Public liability insurance: The contractor must maintain a minimum level of public liability insurance (typically £5,000,000 per occurrence for a prime London residential renovation) covering third party injury or property damage.
Professional indemnity: Where the contractor is also providing design services (design and build elements), PI insurance may be required.
What to Negotiate Before Signing
Tender documents: The more complete the tender documents (drawings, specification, schedules of work), the tighter the contract sum and the fewer the variations. A contract signed on the basis of outline drawings and a brief specification will generate a high-variation, high-risk project.
Collateral warranties: Where specialist subcontractors are involved (structural engineer, specialist joinery workshop, M&E contractor), require collateral warranties — direct contractual relationships between the client and the subcontractor — so that the client can pursue the subcontractor directly if the main contractor becomes insolvent.

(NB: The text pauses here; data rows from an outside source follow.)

## InMgDy (P-62m), conduction electrons
HSE06 results
absolute Seebeck coefficient S(T = 300 K) at doping level N = 1e+18 cm⁻³: -11 μV/K
absolute Seebeck coefficient S(T = 300 K) at doping level N = 1e+19 cm⁻³: -11 μV/K
absolute Seebeck coefficient S(T = 300 K) at doping level N = 1e+20 cm⁻³: -11 μV/K
absolute Seebeck coefficient S(T = 300 K) at doping level N = 1e+21 cm⁻³: -11 μV/K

Retention bond: As an alternative to cash retention, a retention bond (a guarantee from the contractor's bank or insurer) provides the client with the same security without requiring the contractor to fund the retention from cash flow. Increasingly common in prime London renovation contracts.
Programme: The contract programme (attached to or referenced in the contract) establishes the basis for EOT claims and LD calculations. A detailed programme with key milestone dates (structure complete, first fix complete, plastering complete, second fix complete, decoration complete) gives both parties clarity and makes the administration of EOTs and LDs more straightforward.